But maybe that’s why we recognize it and pine for more objective coverage. Not every policy question posed to Democrats needs to have a conservative assumption, and not every question posed to Republicans needs to have a liberal one. If Warren and Sanders are going to be asked whether their solutions go too far, Joe Biden should be asked whether his solutions are too timid: Mr. Vice President, many economists believe that inequality is bad for an economy, so are you doing enough to attack inequality?
Once you start thinking about centrist bias, you recognize a lot of it. It helps explain why the 2016 presidential debates focused more on the budget deficit, a topic of centrist zealotry, than climate change, almost certainly a bigger threat. (Well-funded deficit advocacy plays a role too.) Centrist bias also helps explain the credulousness of early coverage during the Iraq and Vietnam wars. Both Democrats and Republicans, after all, largely supported each war.

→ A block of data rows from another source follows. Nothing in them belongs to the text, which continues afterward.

First-principles data

cubic Li$_2$AgSb(100) contacted by δ-NbN(100) was studied in r²SCAN+rVV10 with HSE06 band edges (remark: this method failed a lab check: a barrier's change between two metals on one substrate), where its n-type Schottky barrier equals 0.744 eV and its p-type Schottky barrier equals -0.0792 eV.
the tetragonal niobium phosphide (103)/bcc tungsten(110) interface was studied in r²SCAN+rVV10, where its separation work equals 4.49 J m⁻², its minimum distance across the interface d$_{min}$ equals 2.37 Å and its contact potential difference (CPD) equals 0.0225 eV.
zinc-blende zinc telluride (110) contacted by fcc silver(110), lattice match 2 was studied in r²SCAN+rVV10 with HSE06 band edges (remark: this method failed a lab check: a barrier's change between two metals on one substrate), where its n-type Schottky barrier equals 1.18 eV and its p-type Schottky barrier equals 0.852 eV.
the monoclinic indium tantalate (110)/c-BN(110) interface was studied in r²SCAN+rVV10, where its separation work equals 1.83 J m⁻², its minimum distance across the interface d$_{min}$ equals 1.48 Å and its dipole-induced potential shift at the interface equals -1.52 eV.
Within r²SCAN with HSE06 band edges, rhodium silicide on a gallium arsenide (100) substrate (remark: this method failed a lab check: a barrier's change between two contacts on one III–V crystal; this method failed a lab check: a barrier's change between two nitrides or other such compounds on Si or Ge) is found to have an n-type Schottky barrier of 0.666 eV and a p-type Schottky barrier of 0.560 eV.
Within r²SCAN+rVV10 with HSE06 band edges, trigonal Ge$_2$As$_2$Te$_5$(0001) contacted by cubic SrTl(111) (remark: this method failed a lab check: a barrier's change between two metals on one substrate) is found to have an n-type Schottky barrier of 0.0882 eV and a p-type Schottky barrier of 0.363 eV.
the cubic copper(I) chloride (100)/monoclinic bismuth vanadate (010) interface was studied in r²SCAN+rVV10, where its separation work equals 0.638 J m⁻², its minimum distance across the interface d$_{min}$ equals 1.97 Å and its dipole-induced potential shift at the interface equals -0.205 eV.
P63mc ZnS(0001)A [4H polytype] on P-6m2 GaSe(0001) was studied in r²SCAN+rVV10, where its separation work equals 0.174 J m⁻², its minimum distance across the interface d$_{min}$ equals 3.40 Å and its dipole-induced potential shift at the interface equals 0.0481 eV.
the bcc lithium(110)/hexagonal nickel arsenide (10$\bar{1}$0) interface was studied in r²SCAN+rVV10, where its separation work equals 2.39 J m⁻², its minimum distance across the interface d$_{min}$ equals 2.44 Å and its contact potential difference (CPD) equals -1.89 eV.
an iridium oxide (110) contact to arsenene monolayer was studied in r²SCAN+rVV10 with HSE06 band edges (remark: the sheet didn't stay whole; this method failed a lab check: a barrier's change between two contacts, against spectra), where its n-type Schottky barrier equals 0.603 eV and its p-type Schottky barrier equals 1.50 eV.
Within r²SCAN+rVV10 with HSE06 band edges, Fm-3m Cu(110) on R-3c AlF3(01-12) (remark: this method failed a lab check: a barrier's change between two metals on one substrate) is found to have an n-type Schottky barrier of 2.01 eV and a p-type Schottky barrier of 8.74 eV.
Within r²SCAN+rVV10, the tetragonal titanium aluminide (101)/orthorhombic Ag$_5$SbS$_4$(110) interface (remark: this method failed a lab check: work of separation) is found to have a separation work of 2.34 J m⁻².
Within r²SCAN+rVV10, Fm-3m Yb(100) on I-43d Y2C3(100) is found to have a separation work of 1.98 J m⁻², a minimum distance across the interface d$_{min}$ of 2.49 Å and a contact potential difference (CPD) of -1.03 eV.
Within r²SCAN+rVV10, Pm-3m HoTl(110) on I4/mcm TlSe(211) (remark: this method failed a lab check: work of separation) is found to have a separation work of 2.37 J m⁻².
Within r²SCAN+rVV10, monolayer WSi2N4 on Co(10-10) is found to have a rigid work of separation of 0.567 J m⁻², an equilibrium interlayer distance d$_{eq}$ of 2.55 Å, a work function Φ of the contact of 4.88 eV and a vacuum level with the sheet relative to that without it of -1.47 eV.
Within r²SCAN+rVV10 with HSE06 band edges, a film of orthorhombic LiC(011) on tetragonal silver aluminum sulfide (101) is found to have a valence band offset E$_v$(film) − E$_v$(substrate) of -1.25 eV and a conduction band offset E$_c$(film) − E$_c$(substrate) of 0.206 eV.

The world is more surprising and complicated than centrist bias imagines it to be. Sometimes, people like Bernie Sanders and Elizabeth Warren are right. Even when they’re not, they deserve the same skepticism that other politicians do — no less, no more.
@Olivier5,
Quote:Political and economic journalism too often assumes otherwise and treats the center as inherently sensible.
There are a number of things being conflated or insufficiently separated here.
First, seeking a centrist position on some political disagreement is a natural and reasonable position in many cases. We recognize varying interests and acknowledge that in a democracy no one can get everything they want so we all make trade offs.
That reasonable formula, however, can become unworkable where one party has or works towards domination of others. That is, when there is a significant asymmetry of power or the active desire for that. Mitch McConnell or Grover Norquist or Charles Koch are
not interesting in splitting the pie down the middle.
But in the topic this writer is discussing - American political journalism - is a different situation with differing dynamics from political operations. Journalists adopt habits for a set of reasons including "bad" reasons, ie profit for the publication's owners or perhaps wanting to become a celebrity player in the political/media world (Jim VandeHei, Matt Drudge, Chris Cillizza). The more common problem though is the one very capably addressed by
Jay Rosen.
If you're interested in political journalism but unfamiliar with Rosen's work, then nuns should come to your home and rap you on the knuckles really hard.
@blatham,
blatham wrote:
That reasonable formula, however, can become unworkable where one party has or works towards domination of others. That is, when there is a significant asymmetry of power or the active desire for that. Mitch McConnell or Grover Norquist or Charles Koch are not interesting in splitting the pie down the middle.
Are you suggesting that Nancy Pelosi and the rest of the Democrat leadership are at all interested in sharing power with Republicans? Or are any other Democrats for that matter? Obamacare and other legislation in the last Administration were passed by Democrat Majorities without any accommodation or negotiations with Republicans. The Democrat Majority in the House of Representatives has abandoned its responsibilities as Legislators in a desperate pursuit of Impeachment for President Trump. That's hardly a triumph of reasonable power sharing.